**To do**:
Only the lines from the one that contains "At the DFT (PBE) level, InAlSb2" through the final line of the entries should be repeated, exactly as written.

━━━━━━━━━━━━━━━━━━━━━━━━━━━━━━

Computed values

At the DFT (PBEsol) level, Na2SnPbI6 in No. 123 shows an electron effective mass of 0.10 m₀.
At the DFT (PBE) level, NaCo3Ge2 in No. 191 shows a formation energy from the elements of -0.02 eV per atom.
According to PBEsol+D3, Ga3P2Sb in No. 156 (-3% equibiaxial strain in (0001)) has an average DOS within approximately ±0.2 eV of the Fermi level of 0.089 states/eV per atom.
According to PBE+D3(BJ), VCl2 in No. 12 (+0.75% equibiaxial strain in (001)) has a distance from V to its farthest first-shell neighbor of 2.464 Å and a strain perpendicular to the (001) plane of -0.605 %.
According to PET-OMat-S (machine-learned potential), Si2CGe in No. 156 (+0.5% equibiaxial strain in (0001)) has an E_strain of 0.348 meV/atom and an average in-plane normal stress (+ tensile, − compressive) of 0.730 GPa.
According to DFT (PBE), ZrSiO4 in No. 119 (remark: doubtful) has an electron effective mass of 1.19 m₀.
At the DFT (PBE) level, TaPtS4 in No. 10 (remark: doubtful: it includes the strain energy of another functional's geometry) shows a formation energy from the elements of -0.63 eV per atom.
According to MACE-MPA-0 (machine-learned potential), Au3In3Sb2 in Pmm2 has a Hill-averaged shear modulus G_H of 7.99 GPa, a Hill-averaged Young's modulus of 22.79 GPa, a Poisson's ratio (Voigt–Reuss–Hill average) of 0.427, a longitudinal wave velocity of the polycrystalline aggregate of 2.595 km/s, a polycrystalline shear wave velocity of 0.926 km/s and a Debye temperature from elastic wave velocities of 105.3 K.
At the DFT (PBEsol) level, zinc-blende GaN in No. 216 (remark: without LO-TO splitting) shows a highest Γ-point phonon frequency of 534 cm⁻¹. When it is measured, the highest zone-centre phonon is 552 cm⁻¹.
At the rSCAN level, Pb2Sn4S3Se3 in No. 6 (-1% strain applied along the [001] axis) shows a cell volume per atom of 27.1 Å³ per atom.
At the DFT (PBE) level, ScVH2 in No. 47 (using the ScNbH2 cell parameters) shows an average DOS within approximately ±0.2 eV of the Fermi level of 0.624 states/eV per atom.
At the DFT (PBE) level, InAlSb2 in No. 115 (+1.6% strain applied along the [001] axis) shows an E_strain of 1.244 meV/atom and a uniaxial stress (tension positive) of 0.739 GPa.
According to DFT (PBE), MgMn5S3Se3 in P3m1 (+3% biaxial strain in the (10-10) plane, other dimensions held) has a total magnetic moment per atom of 2.08 μ_B/atom.
According to PET-OMat-S (machine-learned potential), AgTlSe in Pnma has a cell volume per atom of 25.3 Å³ per atom. As measured, it has a volume of 25.11 Å³/atom (diffraction).
At the rev-vdW-DF2 level, Pb2SSe in No. 38 shows a cell volume per atom of 27.4 Å³ per atom.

━━━━━━━━━━━━━━━━━━━━━━━━━━━━━━

**Answer section**:
At the DFT (PBE) level, InAlSb2 in No. 115 (+1.6% strain applied along the [001] axis) shows an E_strain of 1.244 meV/atom and a uniaxial stress (tension positive) of 0.739 GPa.
According to DFT (PBE), MgMn5S3Se3 in P3m1 (+3% biaxial strain in the (10-10) plane, other dimensions held) has a total magnetic moment per atom of 2.08 μ_B/atom.
According to PET-OMat-S (machine-learned potential), AgTlSe in Pnma has a cell volume per atom of 25.3 Å³ per atom. As measured, it has a volume of 25.11 Å³/atom (diffraction).
At the rev-vdW-DF2 level, Pb2SSe in No. 38 shows a cell volume per atom of 27.4 Å³ per atom.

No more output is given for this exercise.